McCabe’s work stands out and stays with you. Cleverly traversing the space between classism and modernity. This interplay between the past and the future gives her work a lasting influence. A hard to reach sweet spot.
McCabe cut her teeth with a variety of challenging editorial commissions for clients including the New York Times, The Guardian and the Financial Times. Covering a diverse range of issues from UK Non – Voters to Converters to Islam. Approaching each subject with a delicate sensitivity, results in stories that champion the ordinary beauty of everyday people.
Her subtle yet distinctive aesthetic breathes new life into everything she shoots, transforming even the most everyday of subject matter. Her vision rooted in a fascination with light. Influences like John Singer Sargent and Julius LeBlanc Stewart have helped define the rich tonal range inherent in her photography.
Her most significant project in my opinion is one of her most recent. McCabe collaborated with Save the Children on their Action/2015 project where she depicted life in Somaliland. A community devastated by the impact of climate change. The project is formed as a series of diptiques, comprised of portraits and still life details. The portraits convey a powerful sense of humanity, resilience in the face of a life-threatening situation. The details, including a dry animal carcass and abandoned objects, depict the physicality of drought with urgency.

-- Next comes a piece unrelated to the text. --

Computed values

Within DFT (r2SCAN), CsRb2K3F6 (C2/m) is found to have a F 2p orbital occupancy per atom of 5.8 and a centroid of the occupied F 2p PDOS (E_VBM = 0) of -0.42 eV. C13H19NO5 (P2_1, No. 4) was studied in r²SCAN+rVV10, where its N 2p orbital occupancy per atom equals 3.4 and its centroid of the occupied N 2p PDOS (E_VBM = 0) equals -4.80 eV. Within DFT (r2SCAN), AgPd4 (Immm, No. 71) is found to have a Pd 4d orbital occupancy per atom of 9.3, an occupied Pd 4d band center relative to the Fermi level of -2.33 eV, an Ag 4d orbital occupancy per atom of 9.8 and an occupied Ag 4d band center relative to the Fermi level of -4.21 eV. MnInO3 (indium manganite) (P6_3/mmc, No. 194) was studied in r²SCAN+U, where its O 2p orbital occupancy per atom equals 5.0 and its centroid of the occupied O 2p PDOS (E_VBM = 0) equals -3.84 eV. Within DFT (r2SCAN), Sc6Pt5Ag (Immm) is found to have a Sc 3d orbital occupancy per atom of 1.8, an occupied Sc 3d band center relative to the Fermi level of -2.87 eV, a Pt 5d orbital occupancy per atom of 9.0, an occupied Pt 5d band center relative to the Fermi level of -3.81 eV, an Ag 4d orbital occupancy per atom of 9.7 and an occupied Ag 4d band center relative to the Fermi level of -5.62 eV. Within DFT (r2SCAN), Cu2AgSn (Fm-3m) is found to have a Cu 3d orbital occupancy per atom of 9.8, an occupied Cu 3d band center relative to the Fermi level of -3.36 eV, an Ag 4d orbital occupancy per atom of 9.8, an occupied Ag 4d band center relative to the Fermi level of -5.45 eV, a Sn 5s orbital occupancy per atom of 1.6 and an occupied Sn 5s band center relative to the Fermi level of -8.10 eV. C22H24Cl2N2O4 (P-1, No. 2) was studied in r²SCAN+rVV10, where its N 2p orbital occupancy per atom equals 3.5, its centroid of the occupied N 2p PDOS (E_VBM = 0) equals -7.34 eV, its Cl 3p orbital occupancy per atom equals 5.1 and its centroid of the occupied Cl 3p PDOS (E_VBM = 0) equals -3.61 eV. Within DFT (r2SCAN), PtRhSn4 (P4/mmm, No. 123) is found to have a Sn 5p orbital occupancy per atom of 2.5 and an occupied Sn 5p band center relative to the Fermi level of -3.86 eV. Within DFT (r2SCAN), Ga2InMg4 (R-3m, No. 166) is found to have a Ga 4p orbital occupancy per atom of 3.4 and an occupied Ga 4p band center relative to the Fermi level of -2.39 eV. Y3Zn3Ge (Imm2) was studied in DFT (r2SCAN), where its Ge 4p orbital occupancy per atom equals 3.6 and its occupied Ge 4p band center relative to the Fermi level equals -2.58 eV. AuBaSrZn (Amm2, No. 38) was studied in DFT (r2SCAN), where its Ba 5p orbital occupancy per atom equals 6.0, its occupied Ba 5p band center relative to the Fermi level equals -14.24 eV, its Au 5d orbital occupancy per atom equals 9.8, its occupied Au 5d band center relative to the Fermi level equals -4.64 eV, its Zn 3d orbital occupancy per atom equals 10 and its occupied Zn 3d band center relative to the Fermi level equals -7.45 eV. GaPd3Sc2 (P-3m1, No. 164) was studied in DFT (r2SCAN), where its Sc 3d orbital occupancy per atom equals 1.7, its occupied Sc 3d band center relative to the Fermi level equals -2.68 eV, its Pd 4d orbital occupancy per atom equals 9.3, its occupied Pd 4d band center relative to the Fermi level equals -3.66 eV, its Ga 4s orbital occupancy per atom equals 1.2 and its occupied Ga 4s band center relative to the Fermi level equals -6.86 eV. Within r²SCAN+rVV10, Cl5InTl4 (I4, No. 79) is found to have a Tl 6s orbital occupancy per atom of 1.9, a centroid of the occupied Tl 6s PDOS (E_VBM = 0) of -3.76 eV, a Tl 6p orbital occupancy per atom of 0.8, an In 5s orbital occupancy per atom of 1.7, a centroid of the occupied In 5s PDOS (E_VBM = 0) of -2.21 eV and an In 5p orbital occupancy per atom of 1.0. Within DFT (r2SCAN), RhTa5 (C2/m, No. 12) is found to have a Ta 5d orbital occupancy per atom of 4.0, an occupied Ta 5d band center relative to the Fermi level of -2.17 eV, a Rh 4d orbital occupancy per atom of 8.2 and an occupied Rh 4d band center relative to the Fermi level of -3.38 eV. Within r²SCAN+rVV10, C6H18Cl2MnN18O4 (P3) is found to have a Mn 3d orbital occupancy per atom of 5.2, a centroid of the occupied Mn 3d PDOS (E_VBM = 0) of -1.89 eV, a C 2p orbital occupancy per atom of 2.0, a centroid of the occupied C 2p PDOS (E_VBM = 0) of -6.67 eV, an O 2p orbital occupancy per atom of 4.6 and a centroid of the occupied O 2p PDOS (E_VBM = 0) of -4.75 eV. Sc4Ti2Si3C3 (C2/c) was studied in DFT (r2SCAN), where its Sc 3d orbital occupancy per atom equals 1.8, its Ti 3d orbital occupancy per atom equals 2.8, its occupied Ti 3d band center relative to the Fermi level equals -2.54 eV, its Si 3p orbital occupancy per atom equals 3.1, its C 2p orbital occupancy per atom equals 3.4 and its occupied C 2p band center relative to the Fermi level equals -2.62 eV. IrNiTaV (Pmmm, No. 47) was studied in DFT (r2SCAN), where its Ir 5d orbital occupancy per atom equals 7.9 and its occupied Ir 5d band center relative to the Fermi level equals -3.68 eV. Within DFT (r2SCAN), Cu2GeHgS3Te (Cm, No. 8) is found to have a Ge 4p orbital occupancy per atom of 2.2, a Te 5s orbital occupancy per atom of 1.8, a centroid of the occupied Te 5s PDOS (E_VBM = 0) of -11.70 eV, a Te 5p orbital occupancy per atom of 4.5, a centroid of the occupied Te 5p PDOS (E_VBM = 0) of -3.14 eV and a S 3p orbital occupancy per atom of 4.8. Within DFT (r2SCAN), F6K2Pa (P-62m, No. 189) is found to have a K 3p orbital occupancy per atom of 6.0, a centroid of the occupied K 3p PDOS (E_VBM = 0) of -14.20 eV, a Pa 6d orbital occupancy per atom of 1.1, a centroid of the occupied Pa 6d PDOS (E_VBM = 0) of -7.40 eV, a Pa 5f orbital occupancy per atom of 1.6 and a centroid of the occupied Pa 5f PDOS (E_VBM = 0) of -2.44 eV. La2Pt2Sn (P4/mbm, No. 127) was studied in DFT (r2SCAN), where its Sn 5s orbital occupancy per atom equals 1.5, its occupied Sn 5s band center relative to the Fermi level equals -7.28 eV, its Sn 5p orbital occupancy per atom equals 2.7 and its occupied Sn 5p band center relative to the Fermi level equals -2.37 eV. BaNiAuP (P4/nmm) was studied in DFT (r2SCAN), where its Ba 5p orbital occupancy per atom equals 6.0, its occupied Ba 5p band center relative to the Fermi level equals -13.85 eV, its Ni 3d orbital occupancy per atom equals 8.9, its occupied Ni 3d band center relative to the Fermi level equals -2.36 eV, its Au 5d orbital occupancy per atom equals 9.8 and its occupied Au 5d band center relative to the Fermi level equals -4.41 eV. InRh4SnZn2 (P4/mmm, No. 123) was studied in DFT (r2SCAN), where its Rh 4d orbital occupancy per atom equals 8.6, its occupied Rh 4d band center relative to the Fermi level equals -2.55 eV, its Zn 3d orbital occupancy per atom equals 10, its occupied Zn 3d band center relative to the Fermi level equals -7.40 eV, its In 5s orbital occupancy per atom equals 1.2 and its occupied In 5s band center relative to the Fermi level equals -6.90 eV. Within r²SCAN+rVV10, CsGaBr4 (cesium tetrabromogallate) (Pnma, No. 62) is found to have a Cs 5p orbital occupancy per atom of 6.0, a centroid of the occupied Cs 5p PDOS (E_VBM = 0) of -6.37 eV, a Ga 4s orbital occupancy per atom of 0.9, a centroid of the occupied Ga 4s PDOS (E_VBM = 0) of -6.87 eV, a Ga 4p orbital occupancy per atom of 1.6 and a Br 4p orbital occupancy per atom of 5.4. Ti3VW (P-1) was studied in DFT (r2SCAN), where its Ti 3d orbital occupancy per atom equals 2.9, its occupied Ti 3d band center relative to the Fermi level equals -1.34 eV, its V 3d orbital occupancy per atom equals 3.9, its occupied V 3d band center relative to the Fermi level equals -1.45 eV, its W 5d orbital occupancy per atom equals 5.2 and its occupied W 5d band center relative to the Fermi level equals -1.93 eV. In3Sr3Zn2 (Cmcm, No. 63) was studied in DFT (r2SCAN), where its Zn 3d orbital occupancy per atom equals 10, its occupied Zn 3d band center relative to the Fermi level equals -7.16 eV, its In 5s orbital occupancy per atom equals 1.6, its occupied In 5s band center relative to the Fermi level equals -5.25 eV, its In 5p orbital occupancy per atom equals 3.1 and its occupied In 5p band center relative to the Fermi level equals -1.48 eV. Within DFT (r2SCAN), Nb6PtTa5 (Immm, No. 71) is found to have a Ta 5d orbital occupancy per atom of 4.0, an occupied Ta 5d band center relative to the Fermi level of -1.74 eV, a Nb 4d orbital occupancy per atom of 4.3, an occupied Nb 4d band center relative to the Fermi level of -1.91 eV, a Pt 5d orbital occupancy per atom of 8.7 and an occupied Pt 5d band center relative to the Fermi level of -4.24 eV. Within r²SCAN+rVV10, Bi2GaLa5 (Pbam, No. 55) is found to have a La 5d orbital occupancy per atom of 2.1, an occupied La 5d band center relative to the Fermi level of -1.61 eV, a La 4f orbital occupancy per atom of 0.1, an occupied La 4f band center relative to the Fermi level of -1.35 eV, a Ga 4s orbital occupancy per atom of 1.2 and an occupied Ga 4s band center relative to the Fermi level of -5.72 eV. Within r²SCAN+U, Ba5Mn5O14 (Ama2) is found to have a Ba 5p orbital occupancy per atom of 5.9, a centroid of the occupied Ba 5p PDOS (E_VBM = 0) of -10.96 eV, a Mn 3d orbital occupancy per atom of 4.9, a centroid of the occupied Mn 3d PDOS (E_VBM = 0) of -3.72 eV, an O 2p orbital occupancy per atom of 5.1 and a centroid of the occupied O 2p PDOS (E_VBM = 0) of -2.53 eV. Br6Cs3Rb2Tl (C2/m, No. 12) was studied in r²SCAN+rVV10, where its Cs 5p orbital occupancy per atom equals 6.0, its centroid of the occupied Cs 5p PDOS (E_VBM = 0) equals -6.95 eV, its Rb 4p orbital occupancy per atom equals 6.0, its centroid of the occupied Rb 4p PDOS (E_VBM = 0) equals -9.32 eV, its Tl 6s orbital occupancy per atom equals 2.0 and its centroid of the occupied Tl 6s PDOS (E_VBM = 0) equals -3.24 eV. Within r²SCAN+rVV10, CsCePo2 (R-3m) is found to have a Po 6p orbital occupancy per atom of 4.7 and a centroid of the occupied Po 6p PDOS (E_VBM = 0) of -1.75 eV. Within r²SCAN+rVV10, Td-niobium iridium tetratelluride is found to have a Te 5p orbital occupancy per atom of 4.1 and an occupied Te 5p band center relative to the Fermi level of -3.44 eV. Within DFT (r2SCAN), La2Pd3Si3 (Pmmn, No. 59) is found to have a Si 3p orbital occupancy per atom of 2.9 and an occupied Si 3p band center relative to the Fermi level of -2.99 eV.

On paper McCabe could be considered an unobvious choice for this type of commission, however her fresh approach brings a renewed focus to an issue that people often choose to ignore. In this risk adverse climate, this is a powerful example of original and creative commissioning.
McCabe brings a new vocabulary, a new way to look at the world. Personal but universal, she makes her subjects accessible whether they are celebrities or civilians. Seducing the viewer with an aesthetic, which goes beyond the surface, a powerful portfolio of quiet images that leave a lasting impression.